He added: ‘One of the worries I have is this: what does it do to an already individualistic society when someone is in a car in their own demarcated space surrounded by their personal area of control and not mixing with other people?’

Stressing the need to ‘maintain a sense of history’, Mr Norman acknowledged that ‘the 20th century motoring boom left us with a mixed legacy - something in many ways to be excited about and proud of, but something that also contained real worries for the future’.

He said: ‘As we think now about the transport technologies of the future - electric cars, hydrogen power, autonomous vehicles, drones, the use of big data across the whole range of transport - we understand so much more about the complex interactions between transport and everything around it.

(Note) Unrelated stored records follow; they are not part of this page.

2L-InCl3 was studied in ML-r2SCAN+rVV10 (remark: this method failed a lab check), where its work of separation W_sep equals 0.170 J m-2.
2L-Mn2SbTe2 was studied in ML-r2SCAN+rVV10 (remark: this method failed a lab check), where its work of separation W_sep equals 0.441 J m-2.
2L-Li3TeO3(OH) was studied in ML-r2SCAN+rVV10 (remark: this method failed a lab check), where its work of separation W_sep equals 0.290 J m-2.
2L-TaPd2Te2 was studied in ML-r2SCAN+rVV10 (remark: this method failed a lab check), where its work of separation W_sep equals 0.374 J m-2.
bilayer TaF4 was studied in ML-r2SCAN+rVV10 (remark: this method failed a lab check), where its work of separation W_sep equals 0.444 J m-2.
2L-ReBr2 was studied in ML-r2SCAN+rVV10 (remark: this method failed a lab check), where its work of separation W_sep equals 0.236 J m-2.
Within ML-r2SCAN+rVV10, 2L-WS2 (remark: this method failed a lab check) is found to have a work of separation W_sep of 0.344 J m-2.
2L-AgInP2Se6 was studied in ML-r2SCAN+rVV10 (remark: this method failed a lab check), where its work of separation W_sep equals 0.266 J m-2.
Within ML-r2SCAN+rVV10, 2L-CrCl(OH)2 (remark: this method failed a lab check) is found to have a work of separation W_sep of 0.644 J m-2.
bilayer CoCl2 was studied in ML-r2SCAN+rVV10 (remark: this method failed a lab check), where its work of separation W_sep equals 0.207 J m-2.
Within ML-r2SCAN+rVV10, 2L-VGeTe3 (remark: this method failed a lab check) is found to have a work of separation W_sep of 0.299 J m-2.
Within ML-r2SCAN+rVV10, 2L-CaTiBr6 (remark: this method failed a lab check) is found to have a work of separation W_sep of 0.209 J m-2.
Within ML-r2SCAN+rVV10, 2L-GeO2 (remark: this method failed a lab check) is found to have a work of separation W_sep of 0.398 J m-2.
bilayer MgIn2Se4 was studied in ML-r2SCAN+rVV10 (remark: this method failed a lab check), where its work of separation W_sep equals 0.256 J m-2.
Within ML-r2SCAN+rVV10, 2L-Zn2Ga2Se5 (remark: this method failed a lab check) is found to have a work of separation W_sep of 0.307 J m-2.
Within ML-r2SCAN+rVV10, 2L-TaBiO4 (remark: this method failed a lab check) is found to have a work of separation W_sep of 0.461 J m-2.
Within ML-r2SCAN+rVV10, 2L-Mg2Tl2Te5 (remark: this method failed a lab check) is found to have a work of separation W_sep of 0.292 J m-2.
2L-MoBr3 was studied in ML-r2SCAN+rVV10 (remark: this method failed a lab check), where its work of separation W_sep equals 0.212 J m-2.
bilayer AgGa2S2O6F6 was studied in ML-r2SCAN+rVV10 (remark: this method failed a lab check), where its work of separation W_sep equals 0.269 J m-2.
2L-CaAgP2S6 was studied in ML-r2SCAN+rVV10 (remark: this method failed a lab check), where its work of separation W_sep equals 0.237 J m-2.
bilayer AgAlAs2Se6 was studied in ML-r2SCAN+rVV10 (remark: this method failed a lab check), where its work of separation W_sep equals 0.271 J m-2.
Within ML-r2SCAN+rVV10, 2L-MgC4H2O4(H2O)2 (remark: this method failed a lab check) is found to have a work of separation W_sep of 0.573 J m-2.
2L-AgGeN2H3 was studied in ML-r2SCAN+rVV10 (remark: this method failed a lab check), where its work of separation W_sep equals 0.398 J m-2.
# Estimates from a network trained on simulations for real and hypothetical materials (not calculations)

Compound & Symmetry & Method & Remark & Result \\
\hline
KCrVS4 & Imma & ML-r2SCAN meta-GGA & without LO-TO splitting & top zone-centre optical mode 383 cm-1 \\
Zn3Zr on amorphous HfSiO4 & - & ML-r2SCAN meta-GGA & a learned potential made the glass; this method failed a lab check & effective work function (EWF) 3.97 eV \\
YB4 & P4/mbm & ML-r2SCAN meta-GGA & - & average linear thermal expansivity at T = 300 K 5.4 ppm/°C \\
a-Al$_{22.6}$Hf$_{10.8}$Si$_{3.7}$O$_{62.9}$ & - & ML-r2SCAN+rVV10 & a learned potential made the glass & formation energy per atom (E$_{form}$) -3.35 eV/atom \\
TiAl(110) (P4/mmm) on a ZrSi2(021) (Cmcm) substrate by ML-r2SCAN+rVV10 → contact potential -0.74 eV
SrAg5(11-21) (P6/mmm) on a Nb5Si3(100) (I4/mcm) substrate by ML-r2SCAN+rVV10 → contact potential -0.26 eV
Nb3S4(10-10) (P6_3/m) on a MgCu2(100) (Fd-3m) substrate by ML-r2SCAN+rVV10 → contact potential -0.11 eV
RuO2(100) (P4_2/mnm) on a Cu15Si4(110) (I-43d) substrate by ML-r2SCAN+rVV10 → contact potential 1.44 eV
Fd-3m YNi2(110) on Fm-3m YPo(100) by ML-r2SCAN+rVV10 → contact potential 0.64 eV
TaS2(0001) (P6_3/mmc) on a TaNi3(001) (Pmmn) substrate by ML-r2SCAN+rVV10 → contact potential 1.16 eV
YSi2(11-20) (P6/mmm) on a Cd(0001) (P6_3/mmc) substrate by ML-r2SCAN+rVV10 → contact potential -0.01 eV
CrSb(10-10) (P6_3/mmc) on an Ag3Sn(100) (Pmmn) substrate by ML-r2SCAN+rVV10 → contact potential 0.35 eV
TiSi(110) (Pnma) on a Ti2AlN(0001) (P6_3/mmc) substrate by ML-r2SCAN+rVV10 → contact potential -0.77 eV
CoSi2(110) (Fm-3m) on a ZrGe2(001) (Cmcm) substrate, coincidence cell 3 by ML-r2SCAN+rVV10 → contact potential 0.72 eV
Co2FeGa(111) (Fm-3m) on a WSi2(001) (I4/mmm) substrate, coincidence cell 3 by ML-r2SCAN+rVV10 → contact potential -0.40 eV
Pt(111) (Fm-3m) on a Mo3Al2C(110) (P4_132) substrate by ML-r2SCAN+rVV10 → contact potential 1.64 eV
GdSb(100) (Fm-3m) on a RuO2(100) (P4_2/mnm) substrate by ML-r2SCAN+rVV10 → contact potential -1.80 eV
Pnma NiSi(011) on P6/mmm CoSn(0001) by ML-r2SCAN+rVV10 → contact potential 0.10 eV
Pmmn CuTe(001) on Fd-3m PrMg2(100) by ML-r2SCAN+rVV10 → contact potential 1.55 eV
TiSi2(010) (Cmcm) on an Y2BiO2(001) (I4/mmm) substrate by ML-r2SCAN+rVV10 → contact potential 0.20 eV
Predictions of a model fitted to DFT for materials that may not exist (not calculations)

ML-r2SCAN run on (110) MgIn2S4 surface (space group P4_122, no. 91), from the bulk band edges finished: VBM depth below vacuum = 6.4 eV
ML-r2SCAN+rVV10 on a learned potential's paths run on CaS (space group Fm-3m, no. 225), calcium diffusion via vacancies, ion charge: 2, path: the easiest finished: migration energy barrier = 1.9 eV
ML-r2SCAN+U run on La2RhInO6 (space group P2_1/c, no. 14), evaluated at temperature T = 300 K finished: κ_lat without phonon-isotope scattering = 5 W m-1 K-1
ML-r2SCAN run on crystalline NbRu on HfO2 (remark: a learned potential made the glass) finished: rigid work of separation = 3.2 J/m2
ML-HSE06 run on Ra2WO3F4 (space group Pnn2, no. 34) finished: optical dielectric constant = 2.9
ML-r2SCAN+rVV10 with HSE06 band edges run on Pnnm RuSb2(010) on I-4 Cu2ZnSnS4(100) finished: valence-band edge of RuSb2 above that of Cu2ZnSnS4 = 0.1 eV
ML-G0W0 with spin-orbit coupling run on Ba(OH)I (space group Pnma, no. 62) finished: predicted band gap = 6.3 eV
ML-r2SCAN+rVV10 run on interface between Os(0001) and Re-terminated ReB2(0001) (remark: this method failed a lab check) finished: separation work = 6.0 J/m2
Properties predicted by machine learning for possibly hypothetical materials:

We ran ML-r²SCAN on the crystalline PdRe/a-SiO2 interface (remark: a learned potential made the glass) and found that its unrelaxed work of separation is 0.77 J/m².
When HfCrTbCaO6 in Pc is calculated with ML-r²SCAN, the shear modulus is 98 GPa.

| crystal | space group | functional | static k value |
|---|---|---|---|
| Y2MnF8 | C2/m | ML-r2SCAN+U and HSE06 | 9.1 |
| Sn2TiO6 | Pbcn | ML-r2SCAN | 20.9 |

‘This time, we can be much more explicit and self-conscious about the moral and political choices that come with those decisions.’

Describing the belief of 18th century philosopher Edmund Burke that society is something that each generation must improve and pass on to future generations, he said: ‘This is a Burkean moment for transport. We need to work out what we think about that, why it matters, what the drivers of change are, and how we can build a consensus that can sustain itself over time.’

He acknowledged that: ‘We’ve already placed some significant limits on the use of internal combustion engines in transport, to control its harmful side effects. Now we have to decide what we want from emerging vehicle technologies.

‘How can we use policymaking to support wider goals of clean air, higher productivity, and more sustainable economic growth? And how do we bring these new technologies to market?’

His conclusion suggested: 'We will move, if we do it right, from siloed thinking to a more integrated approach - integrated in terms of technology, geography, economics, sociology and culture.'

And perhaps intergated between past, present and future, individual and society.